The UD students became the first group of American students to visit a Cuban television studio, said Braham, who coordinated the visit through a colleague whose husband is a director of the most popular Cuban comedy Living on Stories, in its English translation. 

The studio’s leadership was excited to welcome the UD group, inviting students to visit a second time in order to meet the show’s actors and watch the show being filmed. 

Midway through their study abroad program, students also saw and engaged with many international news organizations that arrived in the country as official U.S.-Cuba talks began on Jan. 21.

“Studying Cuba offers an opportunity to look at one of the last socialist/communist countries on earth,” said program co-director Gaiter, associate professor of art. “I thought the students would see capitalism more clearly by experiencing the absence of it. They could also see how the arts are practiced differently.”

The program included academic coursework, resources and site visits. Braham taught “Sugar, Salsa and Santería: Contemporary Cuba and the Caribbean.”

She described the course, noting that “sugar stands for Cuba’s past of sugar and slavery, salsa stands for traditional Cuban music, and Santería is the notion of a syncretic religion … a mixture of both European and African influences that reflects the mixture that is evident in Cuban society.”

Gaiter taught a course titled “Art and Design in Cuban Life.”

Task description:
Using the passage about the UD study abroad program in Cuba, answer the following.
(a) On what date did the official U.S.-Cuba talks begin?
(b) According to Braham, what does salsa stand for?
(c) What is the title of the course that Gaiter taught?

Collected material:
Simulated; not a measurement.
{"formula": "CrMoF5", "space_group": "P2_1/c", "property": "magnetic ground state among collinear orders", "method": {"name": "r²SCAN+U (U = 1 eV on Cr and 2.7 eV on Mo)", "program": "dft", "known_error": "On oxides and halides with a U in our tests, it told rightly whether a magnet has a net moment or is an antiferromagnet in 158 of 184, missed measured ordered moments by 0.3 μB on average, and gave an order to 10 of 11 that really have none. Its competing phases and elements may have used any of our builds. Put on one zero, their energies agreed within 0.13 meV per atom in nine of ten, but about one magnetic run in fifty ended in another state."}, "notes": ["The moments are spins alone, and a site's is that within a sphere whose radius is about 0.4 of its atom's shortest bond. That holds only a third to three quarters of a 4d or 5d ion's spin.", "A label such as F3 counts that element's sites, in the structure's order.", "The gap in r²SCAN+U may be too narrow, but a U on Mo or W can also open a gap in a crystal that is really a metal."], "caution": "Some of these results are doubtful; see the notes after them.", "values": {"magnetic_order": "antiferromagnetic", "kind_of_order_is_decided_in_this_method": true, "net_moment_μB_per_formula_unit": 0.0, "site_moments_μB": {"Cr": [3.06, -3.06], "Mo": [1.68, -1.68], "F3": [0.04, -0.04], "F5": [0.04, -0.04]}, "list_of_orders": [{"order": "spins opposed in none of the Mo–Mo pairs at 3.36 Å, none of the Cr–Mo pairs at 3.39 Å, all at 3.78 Å, none at 3.80 Å, all at 4.01 Å and none at 4.10 Å", "energy_meV_per_magnetic_atom": -13.2}, {"order": "the ground state's order (spins opposed in all of the Mo–Mo pairs at 3.36 Å, none of the Cr–Mo pairs at 3.39 Å, none at 3.78 Å, all at 3.80 Å, all at 4.01 Å and all at 4.10 Å)", "energy_meV_per_magnetic_atom": -12.8}, {"order": "spins opposed in none of the Mo–Mo pairs at 3.36 Å, none of the Cr–Mo pairs at 3.39 Å, none at 3.78 Å, all at 3.80 Å, all at 4.01 Å and none at 4.10 Å", "energy_meV_per_magnetic_atom": -11.6}, {"order": "Cr opposed to Mo (spins opposed in none of the Mo–Mo pairs at 3.36 Å, all of the Cr–Mo pairs at 3.39 Å, all at 3.78 Å, all at 3.80 Å, all at 4.01 Å and all at 4.10 Å)", "energy_meV_per_magnetic_atom": -10.7}, {"order": "parallel spins", "energy_meV_per_magnetic_atom": 0}]}, "structure": {"cell": {"a": 5.214, "b": 9.804, "c": 8.395, "beta": 106.19}, "sites": [["Cr", "4e", 0.1007, 0.2262, 0.3751], ["Mo", "4e", 0.4827, 0.0153, 0.8003], ["F", "4e", 0.1473, 0.6001, 0.2678], ["F", "4e", 0.1872, 0.6398, 0.6427], ["F", "4e", 0.2541, 0.1566, 0.6516], ["F", "4e", 0.353, 0.1178, 0.9892], ["F", "4e", 0.4001, 0.1011, 0.3684]], "relaxed_in": "r²SCAN+U (U = 1 eV on Cr and 2.7 eV on Mo)", "starting_structure": "a calculated one from the Alexandria database"}, "ground_state": {"method": "r²SCAN+U", "program": "dft", "energy_above_hull_meV_per_atom": 138}, "notes_on_the_results": {"notes": ["By their coarse meshes of k-points, the list's energies can be several meV off.", "The lowest calculated mixture of competing phases rests on the fitted energy of Mo, with which that metal's compounds are usually off by 0.1 eV for each of its atoms, and seldom by over 0.3. Alloys and other metal-rich compounds of Mo are left out in r²SCAN+U, and one of them might lower the mixture.", "Spins are opposed in all of the Mo–Mo pairs at 3.32 Å and in none of the Cr–Mo pairs at 3.39 Å. The pairs that F bridges at over 140° are Cr–F–Mo at 3.81 to 4.13 Å (143 to 170°), all opposed.", "This is the lowest state found from 53 collinear starts. The list's distances and energies, per Cr or Mo atom, are from rougher runs with fewer k-points, on the structure relaxed from parallel spins. With the two compared states relaxed and with the full k-points, this state lies 14.4 meV per Cr or Mo atom below parallel spins. The order that is lowest in the list has no final run to set against this one, so the pattern of the opposed spins is in doubt. The list leaves out further states, from −11.0 up.", "The electrons with a U may settle in several states, and this is the lowest that a search found in this cell.", "A U works against bonds between atoms of Mo or W, and favours moments in their place. In our tests the U stretched the Mo–Mo pairs of four halides 0.6 to 0.7 Å beyond their measured lengths, which r²SCAN alone missed by 0.2 to 0.3. It stretched two other crystals' by 0.2, and left several as they were. In this crystal, atoms of Mo or W have moments, and their polyhedra share edges or faces. Not all such neighbours really bond. But if these do, their moments, their couplings and the gap may be false, and a form with shorter bonds may be more stable."]}}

Result of the exercise:
(a) Jan. 21
(b) Traditional Cuban music
(c) "Art and Design in Cuban Life"